5 Creative Ways For Sports Organizations and Teams To Tap Into Community Fundraising 

By Joe Frollo, USA Football, June 9, 2016
 
Traditional fundraising drives can only go so far. With so many organizations hosting car washes or selling candy, the market will naturally tap out at some point.

Leagues need to use what’s around them to come up with creative ideas, something that may only be available because of where or who they are.

Next Level Sports in Indianapolis rents its fields from the same city department that operates the parking lots for the Indianapolis 500. So Next Level volunteers collect parking fees throughout May with all of the proceeds going to the league.

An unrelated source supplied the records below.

| compound | space group | experimental value | theory | result |
|---|---|---|---|---|
| ScKOF2 | P4/mmm | - | r²SCAN | optical dielectric constant 2.87; lowest optic-mode frequency ω_opt,min 120 cm-1; highest Γ-point phonon frequency including LO–TO splitting 793 cm-1; highest principal index of refraction 1.89; max. principal BEC of Sc 5.90 e |
| ScTiN2 | R-3m | - | r²SCAN | spectral width of the transparent region above the lowest plasmon frequency 0.00 eV; energy width of the hyperbolic regime 0.00 eV; metric chroma (C*) 5; perceptual lightness L* 51; a* 5; CIELAB b* 1 |
| ScAuSe2 | R-3m | - | r²SCAN | formation energy from the elements -1.19 eV atom⁻¹ |
| Nb3TlTe3 | P63/m | - | r2SCAN+rVV10 | formation energy from the elements -0.37 eV atom⁻¹ |
| RbCs2SbO3 | P213 | - | r²SCAN | formation energy from the elements -1.63 eV atom⁻¹ |
| Li2BAsO4 | Pc | - | GGA-PBEsol | formation energy from the elements -1.95 eV atom⁻¹ |
| CrTlO3 | Pnma | - | r²SCAN | electron density-of-states effective mass 0.50 m₀; m*e along the lightest axis 0.46 m₀; largest principal value of the conduction-band effective mass tensor 0.52 m₀; energy separation to the next conduction band at the CBM 1.77 eV; hole density-of-states effective mass 4.33 m₀; mh* along the lightest direction 3.02 m₀ |
| HgPb5Sn2 | P4/mmm | - | r²SCAN | formation energy from the elements 0.07 eV atom⁻¹ |
| U4NiGa12 | Im-3m | - | r²SCAN | calculated band-gap energy 0.00 eV |
| CaHg3 | Pm-3m | CaHg3 (P63/mmc): formation enthalpy = -180 kJ/mol (298 K, Knudsen effusion mass spectrometry) | r²SCAN | formation energy from the elements -0.41 eV atom⁻¹ |
| BiCa | P63/mmc | - | GGA-PBEsol | smallest principal value of the phonon-limited resistivity tensor at 300 K 8.03 uOhm cm; resistivity anisotropy ρ_max/ρ_min 14.10; ρph(77 K) from Ziman's resistivity formula 4.31 uOhm cm; phonon-limited TCR at 300 K 0.35 % per K; electron momentum relaxation time at 300 K (Drude model) 10.6 fs; Drude plasma frequency ωp from PBEsol 4.68 eV |
| GeB2O5 | P3221 | - | r²SCAN | volume per atom 11.9 Å³ per atom |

“We are a young league, an independent inner-city league and we need to find ways to raise as much money as we can,” said Ron Hayes, president of Next Level Sports. “We’ll do whatever we can to find ways to get our kids the equipment they need.”

Not everyone has a major international event in their own backyard, but leagues and high schools are part of the community fabric. The key is to not overcharge right away in order to build a foundation of customers and get team members out into the community building bonds.

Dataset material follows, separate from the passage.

Computed values

optB88-vdW//rev-vdW-DF2 run on reaction CHNH* → HCN* + H* on Si-terminated ZrSi2(021) (axes c < a < b) (remark: not checked against measurements) finished: ΔE of reaction with adsorbates at infinite separation = -0.13 eV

Here are five ways organizations and teams can tap into what’s nearby to earn a little extra money.

  • FUN AND FUNDAMENTALS. The players on your team grew up watching the generation before them. That’s cyclical as today’s players are watched by today’s younger kids. Put together a basic skills camp for young athletes taught by the players – and overseen by adults.
  • HEAVY HELPERS. Know people who are moving into or out of their homes? Nobody likes carrying those heavy couches, dressers and mattresses up and down stairs. Rent out your older players, moms and dads to help pack or unpack the loading van.
  • PICTURES WITH SANTA. Who cares if it is June or July or whenever? Every kid will want a picture with Santa at the local fair – even if it is the middle of summer. High school kids can dress up as Ole St. Nick with the younger players serving as elves.
  • RENT-A-WORKER. Everyone is good at something, and most families can use a little help once in a while. Find volunteers to serve as handymen, cooks, cleaners, yard workers or anything else around the neighborhood. Bring the players in their uniforms to promote team unity and learn some skills.
  • BABYSITTING. Most moms and dads would enjoy a little time off to take in a county fair or school function without little ones pulling on their legs. Set up a child watch area and charge a few bucks and hour.